Deterministic simulation testing
The core/simulator/ crate provides a network simulator for testing the VSR protocol deterministically. It simulates network conditions (delays, drops, partitions) and allows replaying exact scenarios. This includes modules for: bus, client, network, packet, ready queue, and replica simulation.
Cluster configuration
Clustering is configured in the [cluster] section of config.toml:
[cluster]
enabled = false
name = "iggy-cluster"
[cluster.node.current]
name = "iggy-node-1"
ip = "127.0.0.1"
[[cluster.node.others]]
name = "iggy-node-2"
ip = "192.168.1.101"
ports = { tcp = 8091, quic = 8081, http = 3001, websocket = 8093 }
[[cluster.node.others]]
name = "iggy-node-3"
ip = "192.168.1.102"
ports = { tcp = 8092, quic = 8082, http = 3002, websocket = 8094 }All nodes in the same cluster must share the same name to prevent accidental cross-cluster communication.
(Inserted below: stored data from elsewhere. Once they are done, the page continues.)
According to learned potential, on a structure that it relaxed and DFT didn't, the (111) surface of FeNiPt2 (space group P4/mmm) has a C adsorption energy from a machine-learned potential (geometry optimized with that potential, not DFT) of 2.50 eV, an O adsorption energy from a machine-learned potential (geometry optimized with that potential, not DFT) of 0.45 eV and a MLIP-predicted adsorption energy difference (C minus O) at the MLIP-optimized geometry without DFT reoptimization of 2.05 eV.
According to learned potential, on a structure that it relaxed and DFT didn't, the (101) surface of NiRhGe2 (space group Pmn21) (slab: large) has a C adsorption energy from a machine-learned potential (geometry optimized with that potential, not DFT) of 3.21 eV, an adsorption energy of CH3 predicted by a machine-learned interatomic potential on its own optimized structure, with no DFT optimization of 0.08 eV and an adsorption energy difference (C minus CH3) from a machine-learning interatomic potential at its own optimized geometry without DFT reoptimization of 3.14 eV.
According to learned potential, on a structure that it relaxed and DFT didn't, the (110) surface of MgPt2Al (space group Fm-3m) (slab: large) has a C adsorption energy from a machine-learned potential (geometry optimized with that potential, not DFT) of 3.03 eV, an O adsorption energy from a machine-learned potential (geometry optimized with that potential, not DFT) of -0.17 eV and an adsorption energy of CO predicted by a machine-learned interatomic potential on its own optimized structure, with no DFT optimization of -0.81 eV.
According to learned potential, on a structure that it relaxed and DFT didn't, the (010) surface of Pd13Be11Ga2 (space group Cmmm) has a C adsorption energy from a machine-learned potential (geometry optimized with that potential, not DFT) of 4.61 eV, an adsorption energy of CH3 predicted by a machine-learned interatomic potential on its own optimized structure, with no DFT optimization of 0.73 eV and an adsorption energy difference (C minus CH3) from a machine-learning interatomic potential at its own optimized geometry without DFT reoptimization of 3.88 eV.
According to learned potential, on a structure that it relaxed and DFT didn't, the (110) surface of MoSi (space group P4/nmm) (slab: large) has a C adsorption energy from a machine-learned potential (geometry optimized with that potential, not DFT) of 1.67 eV, an O adsorption energy from a machine-learned potential (geometry optimized with that potential, not DFT) of -0.79 eV and a MLIP-predicted adsorption energy difference (C minus O) at the MLIP-optimized geometry without DFT reoptimization of 2.46 eV.
At the learned potential, on a structure that it relaxed and DFT didn't level, the (0001) surface of Pr2Ni15 (space group R-3m) shows a C adsorption energy from a machine-learned potential (geometry optimized with that potential, not DFT) of 2.10 eV, an O adsorption energy from a machine-learned potential (geometry optimized with that potential, not DFT) of 0.24 eV and a MLIP-predicted adsorption energy difference (C minus O) at the MLIP-optimized geometry without DFT reoptimization of 1.86 eV.
At the learned potential, on a structure that it relaxed and DFT didn't level, the (001) surface of Ta2Mo16H3Te24 (space group P-1) (slab: large) shows a C adsorption energy from a machine-learned potential (geometry optimized with that potential, not DFT) of 3.46 eV, an O adsorption energy from a machine-learned potential (geometry optimized with that potential, not DFT) of -0.41 eV and a MLIP-predicted adsorption energy difference (C minus O) at the MLIP-optimized geometry without DFT reoptimization of 3.87 eV.
At the learned potential, on a structure that it relaxed and DFT didn't level, the (10-11) surface of Pd3Se2 (space group R32) (slab: large) shows a C adsorption energy from a machine-learned potential (geometry optimized with that potential, not DFT) of 3.46 eV, an adsorption energy of CH3 predicted by a machine-learned interatomic potential on its own optimized structure, with no DFT optimization of 1.04 eV and an adsorption energy difference (C minus CH3) from a machine-learning interatomic potential at its own optimized geometry without DFT reoptimization of 2.42 eV.
According to learned potential, on a structure that it relaxed and DFT didn't, the (0001) surface of Ni8Ag5ZnIn16 (space group P3m1) (slab: large) has a C adsorption energy from a machine-learned potential (geometry optimized with that potential, not DFT) of 4.03 eV, an adsorption energy of CH3 predicted by a machine-learned interatomic potential on its own optimized structure, with no DFT optimization of 0.45 eV and an adsorption energy difference (C minus CH3) from a machine-learning interatomic potential at its own optimized geometry without DFT reoptimization of 3.58 eV.
At the learned potential, on a structure that it relaxed and DFT didn't level, the (012) surface of La3Zn3As3N2 (space group Pmmn) shows a C adsorption energy from a machine-learned potential (geometry optimized with that potential, not DFT) of 1.60 eV.
At the learned potential, on a structure that it relaxed and DFT didn't level, the (001) surface of Ni5AlSe (space group P4/mmm) (slab: large) shows a C adsorption energy from a machine-learned potential (geometry optimized with that potential, not DFT) of 1.69 eV, an O adsorption energy from a machine-learned potential (geometry optimized with that potential, not DFT) of 0.88 eV and a MLIP-predicted adsorption energy difference (C minus O) at the MLIP-optimized geometry without DFT reoptimization of 0.81 eV.
At the learned potential, on a structure that it relaxed and DFT didn't level, the (110) surface of Co3Al4 (space group Ia-3d) (slab: large) shows a C adsorption energy from a machine-learned potential (geometry optimized with that potential, not DFT) of 1.97 eV, an O adsorption energy from a machine-learned potential (geometry optimized with that potential, not DFT) of -1.53 eV and a MLIP-predicted adsorption energy difference (C minus O) at the MLIP-optimized geometry without DFT reoptimization of 3.50 eV.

Each node's ports field is optional and defaults to the current node's configured ports.
Current status
The VSR implementation includes the core consensus protocol, view change mechanism, deterministic timeout management, quorum tracking, shard-level plane multiplexing, and a network simulator for testing. Clustering is not yet production-ready but the foundational building blocks are in place and being actively developed. The server can be started as a follower node using the --follower flag.